Ascent of Kamakou on 2017-06-25
|Other People:||Solo Ascent|
|Date:||Sunday, June 25, 2017|
|Ascent Type:||Successful Summit Attained|
| Motorized Transport to Trailhead:||4x4 Vehicle|
| Elevation:||4961 ft / 1512 m|
Ascent Trip ReportUseful Info:
Getting to the summit of Kamakou is a very challenging endeavor. You need to be in top physical condition and ideally have good experience with rugged bushwhacking, routefinding in brush, and using GPS to navigate. You also need a rented 4x4 to get to the trailhead, a very early start, and clothing you don’t care about if it gets soaked, muddy, and torn up. If you include the side trip to Puu Ali’i, count on a minimum of 10 hours total if you are super fit, and possibly much more.

--

To do: Using the Kamakou trip report, explain in one sentence why a climber needs a rented 4x4.

Given information:
--

40.2], [-5.45, -0.57, 40.2], [-1.62, 2.76, 40.2], [-8.34, -1.11, 40.19], [-7.7, -4.44, 39.0], [-1.29, 1.1, 37.81], [-8.02, -2.78, 37.81], [-6.1, -5.0, 37.81], [-5.14, -2.22, 37.81], [-8.33, -1.12, 36.61], [-3.85, -1.13, 35.42], [-4.79, -3.9, 35.39], [-6.72, -1.69, 35.44], [-7.7, -4.44, 35.31], [-5.11, -2.26, 34.2], [-6.44, -3.22, 32.92], [-7.26, -6.14, 32.91], [-1.7, 2.69, 32.92], [-8.32, -1.11, 33.16]], "relaxed_positions_A": [[-5.75, -3.32, 8.23], [-3.83, -2.21, 8.99], [-3.83, -2.21, 11.34], [-5.75, -1.11, 12.11], [-5.76, -1.11, 14.46], [-5.76, -3.33, 15.25], [-5.76, -3.33, 17.6], [-3.84, -2.22, 18.38], [-3.84, -2.22, 20.73], [-5.76, -1.11, 21.52], [-5.76, -1.11, 23.87], [-5.76, -3.33, 24.65], [-5.77, -3.33, 26.99], [-3.83, -2.23, 27.69], [-3.84, -2.34, 30.0], [-5.72, -1.41, 30.97], [-5.75, -3.32, 6.74], [-7.67, 0.0, 8.23], [-5.75, 1.11, 8.99], [-5.75, 1.11, 11.34], [-7.67, 2.22, 12.11], [-7.68, 2.22, 14.46], [-7.68, 0.0, 15.25], [-7.68, 0.0, 17.6], [-5.76, 1.11, 18.38], [-5.76, 1.11, 20.73], [-7.68, 2.22, 21.52], [-7.68, 2.22, 23.87], [-7.68, 0.0, 24.65], [-7.62, 0.03, 27.06], [-5.76, 1.11, 28.13], [-5.77, 1.1, 31.0], [-7.96, 2.32, 30.96], [-7.67, 0.01, 6.74], [-3.83, 0.0, 8.23], [-1.91, 1.11, 8.99], [-1.91, 1.11, 11.34], [-3.83, 2.22, 12.11], [-3.84, 2.22, 14.46], [-3.84, 0.0, 15.25], [-3.84, 0.0, 17.6], [-1.92, 1.11, 18.38], [-1.92, 1.11, 20.73], [-3.84, 2.22, 21.52], [-3.84, 2.22, 23.87], [-3.84, 0.0, 24.65], [-3.9, 0.04, 27.06], [-1.93, 1.1, 27.76], [-1.92, 1.06, 30.11], [-3.62, 2.4, 30.96], [-3.83, 0.01, 6.74], [-5.75, 3.33, 8.23], [-3.83, 4.44, 8.99], [-3.83, 4.44, 11.34], [-5.75, 5.55, 12.11], [-5.76, 5.54, 14.46], [-5.76, 3.33, 15.25], [-5.76, 3.33, 17.6], [-3.84, 4.43, 18.38], [-3.84, 4.43, 20.73], [-5.76, 5.54, 21.52], [-5.76, 5.54, 23.87], [-5.76, 3.33, 24.65], [-5.77, 3.25, 27.06], [-3.84, 4.45, 27.69], [-3.74, 4.49, 30.0], [-5.67, 5.47, 30.95], [-5.75, 3.33, 6.74], [-9.59, 3.33, 8.23], [-7.67, 4.44, 8.99], [-7.67, 4.44, 11.34], [-7.67, -4.43, 12.11], [-7.68, -4.43, 14.46], [-7.68, -6.65, 15.25], [-7.68, -6.65, 17.6], [-7.68, 4.43, 18.38], [-7.68, 4.43, 20.73], [-7.68, -4.43, 21.52], [-7.68, -4.43, 23.87], [0.0, 0.0, 24.65], [-0.0, 0.01, 26.99], [-7.67, 4.43, 27.76], [-7.65, 4.46, 30.11], [-7.68, -4.43, 30.88], [-9.59, 3.33, 6.74], [-1.91, 3.33, 8.23], [-7.67, -2.21, 8.99], [-7.67, -2.21, 11.34], [-1.91, 5.55, 12.11], [-1.92, 5.54, 14.46], [-1.92, 3.33, 15.25], [-1.92, 3.33, 17.6], [-7.68, -2.22, 18.38], [-7.68, -2.22, 20.73], [-1.92, 5.54, 21.52], [-1.92, 5.54, 23.87], [-1.92, 3.33, 24.65], [-1.91, 3.32, 26.99], [-7.69, -2.21, 27.76], [-7.73, -2.2, 30.11], [-1.91, 5.66, 30.95], [-1.91, 3.33, 6.74], [-3.83, 6.66, 8.23], [-1.91, 7.76, 8.99], [-1.91, 7.76, 11.34], [-1.91, -1.11, 12.11], [-1.92, -1.11, 14.46], [-3.84, 6.65, 15.25], [-3.84, 6.65, 17.6], [-1.92, 7.76, 18.38], [-1.92, 7.76, 20.73], [-1.92, -1.11, 21.52], [-1.92, -1.11, 23.87], [-3.84, 6.65, 24.65], [-3.84, 6.65, 26.95], [-1.93, 7.76, 27.69], [-2.03, 7.81, 30.0], [-2.04, -1.16, 30.95], [-3.83, 6.66, 6.74], [-2.57, -0.0, 43.72], [-7.67, 3.35, 42.72], [-8.65, 0.53, 42.72], [-1.0, -0.54, 42.72], [-3.85, 6.65, 42.57], [-8.97, 2.22, 41.49], [-2.57, 7.76, 40.26], [-7.37, -6.1, 40.26], [-3.53, -2.77, 40.26], [-2.58, 0.0, 40.25], [-3.85, 6.65, 39.06], [-5.13, 5.54, 37.86], [-2.25, -1.66, 37.86], [-2.25, 6.1, 37.86], [-8.97, 2.22, 37.86], [-2.57, 0.0, 36.66], [-7.71, 3.31, 35.47], [-8.65, 0.56, 35.45], [-0.97, -0.57, 35.45], [-3.85, 6.65, 35.29], [-9.01, 2.2, 34.22], [-2.43, 7.72, 32.82], [-3.63, 4.9, 32.83], [-3.57, -2.63, 32.81], [-2.59, 0.03, 33.17], [-6.41, 4.43, 43.72], [-1.91, 4.46, 42.72], [-2.89, 1.64, 42.72], [-4.84, 3.89, 42.72], [-5.77, 1.11, 42.57], [-3.21, 3.33, 41.49], [-4.49, 2.22, 40.26], [-3.53, 4.99, 40.26], [-7.37, 1.66, 40.26], [-6.42, 4.44, 40.25], [-5.77, 1.11, 39.06], [-7.05, -0.0, 37.86], [-6.09, 2.77, 37.86], [-4.17, 0.55, 37.86], [-3.21, 3.33, 37.86], [-6.41, 4.44, 36.66], [-1.94, 4.45, 35.45], [-2.89, 1.69, 35.48], [-4.81, 3.88, 35.46], [-5.77, 1.11, 35.55], [-3.2, 3.37, 34.22], [-4.55, 2.13, 33.25], [-5.49, -0.45, 33.25], [-7.26, 1.64, 33.25], [-6.43, 4.4, 33.18], [-8.33, -1.11, 43.72], [-3.83, -1.09, 42.72], [-4.81, -3.91, 42.72], [-6.76, -1.65, 42.72], [-7.69, -4.44, 42.57], [-5.13, -2.22, 41.49], [-6.41, -3.33, 40.26], [-5.45, -0.56, 40.26], [-1.61, 2.77, 40.26], [-8.34, -1.11, 40.25], [-7.69, -4.43, 39.06], [-1.29, 1.11, 37.86], [-8.01, -2.77, 37.86], [-6.09, -4.99, 37.86], [-5.13, -2.22, 37.86], [-8.33, -1.11, 36.66], [-3.85, -1.11, 35.45], [-4.78, -3.88, 35.45], [-6.71, -1.67, 35.47], [-7.69, -4.44, 35.4], [-5.09, -2.24, 34.23], [-6.44, -3.3, 33.03], [-7.33, -6.1, 33.0], [-1.63, 2.72, 33.01], [-8.29, -1.11, 33.17]], "largest_force_eV_per_A": 0.053}, "notes_on_the_results": {"warnings": ["Alone, the slab of Si has states deep in its gap, as a face that isn't fully reconstructed does. Its bare levels, the dipole and the work may therefore be far from a real surface's, and so may the line-up where the crystals hardly bond."]}, "run_times": ["structure search with the learned potential PET-MAD and D3 (194 atoms): 603 s on 16 vCPUs (AMD EPYC).", "r²SCAN+rVV10 potentials and edges of a bulk crystal in our DFT code (2 atoms): 5 s on 16 vCPUs (Intel Xeon).", "HSE06 band edges of a bulk crystal in our DFT code (2 atoms): 6 s on 16 vCPUs (Intel Xeon).", "r²SCAN+rVV10 relaxation of a slab in our DFT code, 5 runs (75 to 194 atoms): 90 to 739 s each on 16 vCPUs (AMD EPYC, Intel Xeon).", "r²SCAN+rVV10 single point of a slab in our DFT code, 5 runs (75 to 194 atoms): 99 to 714 s each on 16 vCPUs (AMD EPYC, Intel Xeon)."]}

--

Response: A climber needs a rented 4x4 to get to the trailhead.